Saint Paul used the idea of an athlete in training as an illustration of how seriously we should take things as Christians. As our society becomes more secular and more multi-cultural we need to think about what being a Christian actually means; it is no longer synonymous with being a good citizen. Plenty of good citizens have no desire or aim to be followers, disciples, of Jesus.
We can’t equate good or right ideas with Christianity and write off bad or wrong ones as unchristian any more. Maybe that was always too simplistic but we’ve pretty much got away with it for a very long time whilst the laws of the land and generally accepted mores of society were under-girded and informed by Christian teaching. Maybe having it so easy has made us lazy in our thinking. When being a law abiding and morally upright citizen meant that our lives automatically conformed more or less to Christian teaching then we didn’t need to think too much about what our faith demanded of us.

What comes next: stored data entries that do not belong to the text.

Calculated properties

According to HSE06, an AgZnInSe$_3$(010) slab (space group Cm) (4.1 Å thin film) has an E$_{vac}$ − E$_{VBM}$ of 6.08 eV.
At the HSE06 level, an Y$_2$Cu$_2$O$_5$(010) slab (space group C2/m) (5.8 Å thin film) (remark: doubtful: this k-mesh is coarse for a metal) shows an E$_{vac}$ − E$_{VBM}$ of 4.53 eV.
At the HSE06 level, the (11-20) surface of AlB3As4 (space group R3m) (8.7 Å film) (remark: doubtful: this k-mesh is coarse for a metal) shows an E$_{vac}$ − E$_{VBM}$ of 5.39 eV.
According to r2SCAN, a GaAlAsSb(11$\bar{2}$0) slab (space group R3m) (10.4 Å thin film) has an E$_{vac}$ − E$_{VBM}$ of 5.08 eV.
At the PBEsol level, the (11-20) surface of NaBeP (space group P-6m2) (9.1 Å film) shows an E$_{vac}$ − E$_{VBM}$ of 3.96 eV.
According to PBEsol+D3(BJ), a 2D sheet of SbSeCl (space group R$\bar{3}$m) (1L) (remark: doubtful) has an E$_{vac}$ − E$_{VBM}$ of 6.65 eV.
At the HSE06 level, a K$_4$NaAt$_5$(11$\bar{2}$0) slab (space group R$\bar{3}$m) (7.5 Å thin film) shows an E$_{vac}$ − E$_{VBM}$ of 5.58 eV.
According to LDA, the (001) surface of IrSbTe (space group P213) (12.8 Å film) has an E$_{vac}$ − E$_{VBM}$ of 4.98 eV.
At the PBEsol level, a (100)-oriented film of BaMgAsF (around 11 Å in thickness, indices relative to the ordered structure's axes, outermost As exchanged for P) shows an E$_{vac}$ − E$_{VBM}$ of 3.74 eV.
According to r2SCAN, a BaScAuTe$_3$(110) slab (space group P2$_1$/m) (11.5 Å thin film) has an E$_{vac}$ − E$_{VBM}$ of 4.48 eV.
At the PBEsol level, a SrSbS$_2$I(010) slab (space group P2$_1$/m) (10.5 Å thin film) shows an E$_{vac}$ − E$_{VBM}$ of 5.31 eV.
According to HSE06, a Na$_2$ZrTeO$_6$(11$\bar{2}$0) slab (space group R$\bar{3}$) (5.5 Å thin film) has an E$_{vac}$ − E$_{VBM}$ of 7.04 eV.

orthorhombic BaSr$_{2}$Pd in Cmcm, no. 63, (001) face, 10.4 Å film by r²SCAN+SOC => surface formation energy 0.36 J m-2
tetragonal AlB$_{2}$P$_{2}$As in I$\bar{4}$m2, no. 119, (100) face, 8.6 Å film by r2SCAN => surface formation energy 1.20 J m-2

Simulation summary

| Formula | Case | Method | Remark | ¹⁷O quadrupolar coupling constant C_Q [MHz] |
|---|---|---|---|---|
| underdense amorphous InGaZnO4 of density 5.53 g/cm³ | O atom (bonded to 3 Ga; 3.94 Å from the defect) at interstitial H (charge -1; as H on metal; nearest metals Zn at 1.8 Å, In at 1.9 Å, Ga at 2.6 Å, Zn at 2.7 Å and Ga at 3.4 Å) | HSE06 on r2SCAN geometries | such values missed their lab check; a learned potential made the glass; usually not the lowest form at this charge | 5.09 |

{"compound": "4H-SiC", "system": "interstitial Mg (Mg_i), 4H, q = +2, without phonon-carrier scattering, n_def = 1×10²⁰ cm⁻³", "method": "PBEsol (partly with r²SCAN force constants) + T-matrix and Boltzmann transport", "remark": "the same calculation in r2SCAN missed its lab check on dopants that give free carriers; the defect's scattering is probably a little low; from a small supercell, whose images affect the defect strongly", "mean phonon-defect scattering rate from the force-constant change alone (2 THz) [ns⁻¹]": 0.064, "mean phonon-defect scattering rate from the force-constant change alone (3 THz) [ns⁻¹]": 0.35, "mean phonon-defect scattering rate from the force-constant change alone (4 THz) [ns⁻¹]": 1.2, "mean phonon-defect scattering rate from the force-constant change alone (6 THz) [ns⁻¹]": 8.4, "mean phonon-defect scattering rate from the force-constant change alone (8 THz) [ns⁻¹]": 73, "mean phonon-defect scattering rate from the force-constant change alone (12 THz) [ns⁻¹]": 160}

{"formula": "Ti(cyclo[CCHCHCHCH])Cl3 adsorbed on N/Ti-terminated TiN(100)", "xc": "rev-vdW-DF2", "shortest bond from adsorbate Ti to surface N [Å]": 1.97, "shortest bond from adsorbate Ti to surface Ti [Å]": 2.85, "shortest bond from adsorbate C to surface Ti [Å]": 2.26, "shortest bond from adsorbate Cl to surface Ti [Å]": 2.50, "Ti-C bond length within the adsorbate [Å]": 2.18, "longest C-C bond length within the adsorbate [Å]": 1.46}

With LDA, we obtain for Sr₄Sb₂O [I4mm] (on the lattice of Sr4Bi2O) a calculated bandgap of 0.92 eV. Calculations on V₃S₂Se₄ [P3̄m1] with HSE06+D3(BJ) yield a calculated bandgap of 0.00 eV.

But life has changed. New things come along all the time and rather than simply accepting what the media, our friends or family say about them, we need to stop and consider whether they will enhance our life as a Christian or be a distraction.
The term Christian was first applied to a group of disciples in the early years of the church; to be a Christian means to be a disciple, one who keeps to a discipline, continuing to learn about Christ. It’s an ongoing business of getting to know God better, becoming more Christlike. The discipline of Christ is a joy, not a chore; Jesus came to bring abundant life, not to make things stuffy and boring. Remember how he scandalised the religious leaders of his day! And he is the one whose way we are learning to follow.
It is no accident that Lent falls in Spring. A time of new growth, fresh things springing up. A time of surprises, of discovering things we didn’t know were there. Take a look at your life the way you might look round the garden once the snow has gone and old dead stuff been cleared away. You might be surprised at what you find; what fresh shoots, opportunities, are waiting to be nurtured and trained.
Despite all this, it somehow doesn’t feel quite fitting to talk about wishing people a Happy Lent like we say Happy Christmas or Happy Easter. So I’ll make an exception to my general dislike of made-up words and wish you all a Growthful Lent.